I don’t want to trade in what I have now. I wish I could have everything. I wish I could buy the art (oh for a Christo painting of the Running Fences), travel to the hotels, consider my options, in the same way they did. But I also know, again with no virtue on my part, that options bring anxiety. That lack of necessity causes doubt. I wouldn’t mind more land. But I like to mow my lawn.

14 Responses

  1. If I’m ever in Cali, I would love to sit down and have coffee with you. Better yet, a glass of wine. Because it’s Cali. Luh-huv this blog.

  2. I really like your last paragraph…it says so much more than what is written. I would not want to go back to the time of my grandparents either!

  3. “Learning to cook.”

    I was excited about going to a friend’s house for supper. She is Mexican from Puebla and I thought I would get some fabulous home-cooked Mexican food.

    It was awful! Bless her heart, she’s a terrible cook. And then I realized why: she comes from a wealthy Puebla family, so had maids and cooks and never had to learn to cook!

    PS I would not want to return to my grandparents’ time, either, but for different reasons! I have no wish to use an outhouse in the middle of a cold Wisconsin winter. Or even in the summer!

  4. You tell stories that are not unfamilar to me. Though I am, of course, a generation further removed.

  5. Stories are good. Of Wisconsin, grandmothers, generations, grandchildren. A nice glass of wine. A good story. And I’m on board with fireplaces too.

  6. Lovely, contented thoughts Lisa…as an avid reader do you mind sharing the name of the book written of The Park Avenue building?

    Love and Hugs
    Karena
    Art by Karena
    $75 NOVICA Giveaway

  7. So funny about the cooking, my mother has never never cooked in her life, both parents grew up with cooks and nannies and other what nots, and this continued in their marriage, it was a very different time back then, I couldn’t bear the intrusion to my privacy of having staff.
    That is a wonderful looking apartment building in NYC, I would love to step back in time and live there.

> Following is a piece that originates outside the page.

First-principles data

1. tetragonal BaTiO3 (P4mm), antimony dopant on a barium site (Sb_Ba), μ_i = μ_i(pure element) for every species: rev-vdW-DF2 with HSE06 band edges (remark: the perfect host is probably unstable at 0 K; not checked against measurements) formation energy with Fermi level in mid gap 3.92 eV, most stable charge with Fermi level in mid gap 1 e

  8. I have a very similar family story and feel exactly as you do, Lisa. I love the expansive freedoms, interesting people, and fellow Artsies and Seekers here in the People’s Republic (as we fondly call our fair city), and would never trade it for life in the ne-plus-ultra HW town in CT where I grew up.

  9. The Park Avenue Front door looks beautifully European. It beckons me to come closer, and hear its many stories! Being close to the “societal possibilities” opens up a wonderful world, doesn’t it?